I have to note first of all that my screening of Fly Me to the Moon 3D was completely marred by bad projection, which made watching the movie with the 3D glasses on almost unbearable. Images intended to pop out at the audience showed up double, and the varying planes of the film that give it the 3D effect were all mashed together, giving eye strain to anyone who tried to make sense out of which character was where. Seriously, it was all I could do not to walk out entirely.
So Fly Me to the Moon 3D may be an inspiring and hilarious family adventure when seen in proper 3D, but I doubt it. More like a Nickelodeon cartoon than anything intended for the big screen, Fly Me is a lazily made turd that thinks it will be polished by 3D gimmickry. Relying on undiscerning parents—or perhaps napping ones—and kids who are hankering for even more space adventures after Space Chimps and Wall-E, the movie is little more than an excuse to take advantage of the theater’s air conditioning.
The three main characters are typical kid archetypes from varying children’s movies, only this time they’re actually flies who live in a junkyard. There’s the plucky main characters Nat (Trevor Gagnon), who admires his grandpa’s (Christopher Lloyd) war stories, the brainy one IQ (Philip Bolden) and the fat one Scooter (David Gore), who later in the film is actually scolded about the dangers of obesity (oh, how times have changed since Heavyweights). Nat convinces the gang to hitch a ride on the Apollo 11, which is about to launch from nearby Cape Canaveral and put a man on the moon for the first time.
The boys take off into space, the moms (including the voices of Kelly Rip and Nicolette Sheridan) stay home and worry, and somewhere in Russia a group of commie flies plot to derail the shuttle mission to prove some kind of point to those pesky Americans. The Russian subplot results in a fight at mission control that’s actually the most entertaining and dramatic part of the film, but the fact that it makes no sense takes a bit away from the drama.
The jokes in Fly Me consist of things like mom saying “Oh my Lord of the Flies!” and lots of fat jokes and dumb jokes at the expense of Scooter. The sense of adventure conveyed by the moon shot, plus some animation that really does capture a sense of magic about the lunar surface, are rare bright spots in a movie that doesn’t seem to be trying too hard to be anything at all. Not every animated movie has to be Wall-E, but they should aim to be something more than a summer afternoon time-waster.
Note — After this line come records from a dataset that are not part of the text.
Task: estimate the DFT-LDA result for a neutral Mg vacancy in BaMg4In8 (C2/m) (26 atoms/cell).
Answer: density of states within about 0.4 eV of the Fermi level 0.442 states/eV per atom

Q: What does DFT-LDA give for Ti5Si3 (P6_3/mcm)?
A: The density of states within about 0.4 eV of the Fermi level is 0.731 states/eV per atom.

Task: estimate the DFT (PBEsol) result for CeIrAlH2 (P63/mmc).
Answer: density of states within about 0.4 eV of the Fermi level 1.454 states/eV per atom, spin polarisation near the Fermi level 33.69 % and largest spin moment on one atom 0.398 μB

Task: estimate the HSE06 hybrid DFT result for Hf3Co2Ge3 (Cmcm).
Answer: density of states within about 0.4 eV of the Fermi level 0.401 states/eV per atom

Q: What does DFT (PBEsol) give for AuIn (P2_1/m) (remark: doubtful: it relaxed to a cell whose proportions differ from the given one's by over 8%)?
A: The density of states within about 0.4 eV of the Fermi level is 0.290 states/eV per atom.

Task: estimate the r²SCAN+SOC result for MoPd5Ag2 (I4/mmm).
Answer: density of states within about 0.4 eV of the Fermi level 0.694 states/eV per atom

Q: What does r2SCAN meta-GGA give for a neutral C-on-Co antisite in LaCoC (P4_2/mmc) (24 atoms/cell) (remark: doubtful)?
A: The density of states within about 0.4 eV of the Fermi level is 0.356 states/eV per atom, the spin polarisation near the Fermi level is -5.01 %, the net spin moment of the cell is 1.474 μB and the largest spin moment on one atom is 1.596 μB.

Q: What does r²SCAN+rVV10 give for neutral interstitial H in Ti2Rh9Cu (P4/mmm) (48 atoms/cell)?
A: The density of states within about 0.4 eV of the Fermi level is 0.847 states/eV per atom.

Task: estimate the r2SCAN meta-GGA result for Hf2Pt9Sb (P4/mmm).
Answer: density of states within about 0.4 eV of the Fermi level 0.370 states/eV per atom

Task: estimate the r2SCAN meta-GGA result for Mn3Fe8Si5 (Pm-3m).
Answer: density of states within about 0.4 eV of the Fermi level 0.531 states/eV per atom, spin polarisation near the Fermi level 90.93 % and largest spin moment on one atom 2.953 μB

Task: estimate the HISS result for Zr3V2C5 (C2/m).
Answer: density of states within about 0.4 eV of the Fermi level 0.278 states/eV per atom

Q: What does rev-vdW-DF2 give for a neutral Mo-on-W antisite (site 2 of 2) in TiW2MoAl12 (Pmm2) (32 atoms/cell)?
A: The density of states within about 0.4 eV of the Fermi level is 0.398 states/eV per atom.

Q: What does HSE12s give for Ti-site Hf in TiBi4 (C2/c) (1-in-6 replacement)?
A: The density of states within about 0.4 eV of the Fermi level is 0.535 states/eV per atom.

Task: estimate the r²SCAN+rVV10 result for Nb-site vanadium in NbRh (P4/mmm) (1-in-16 replacement).
Answer: density of states within about 0.4 eV of the Fermi level 0.807 states/eV per atom

Task: estimate the HISS result for FeCoNi5Pt (Immm) (remark: doubtful: the cell isn't fully relaxed).
Answer: density of states within about 0.4 eV of the Fermi level 0.283 states/eV per atom, spin polarisation near the Fermi level -37.11 %, largest spin moment on one atom 3.340 μB and energy of mixing from FeCoPt6 and FeCoNi6 in the Fm-3m structure -130.5 meV/atom

Q: What does HSE06 hybrid DFT give for Ir-site Pt (12-fold site) in Y2HfIr3 (P4/mmm) (1-in-27 replacement) (remark: doubtful)?
A: The density of states within about 0.4 eV of the Fermi level is 0.284 states/eV per atom.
When Pb2GeI6 (No. 166) is calculated with rev-vdW-DF2, the calculated smallest valence-to-conduction band gap at the same k-point is 1.737 eV. We ran r2SCAN meta-GGA on the silver gold tin oxide AgAuSnO2 (No. 15) (on the lattice of AgAuPbO2) and found that its calculated smallest valence-to-conduction band gap at the same k-point is 1.631 eV. We ran r2SCAN meta-GGA on Au2CO3 (P21/m) and found that its calculated smallest valence-to-conduction band gap at the same k-point is 1.454 eV. When C32H16B2Co2O8 (P-1) (+3.6% uniaxial strain along [100], other dimensions held) is calculated with optB86b-vdW, the calculated smallest valence-to-conduction band gap at the same k-point is 1.612 eV.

And just in case you were having too much fun suspending your disbelief that flies could have had a moon adventure too, Buzz Aldrin himself shows up onscreen at the end to remind us that the story never could have happened in real life. I guess it was NASA’s requirement for letting the filmmakers use their logos and whatnot, but it’s a killjoy of the highest order in a movie that doesn’t provide that much joy to begin with. The disclaimer takes Fly Me from just being a lame movie to an overall bad idea—after all, if Buzz Aldrin is on hand to tell you you’re wrong, shouldn’t you just call it a day?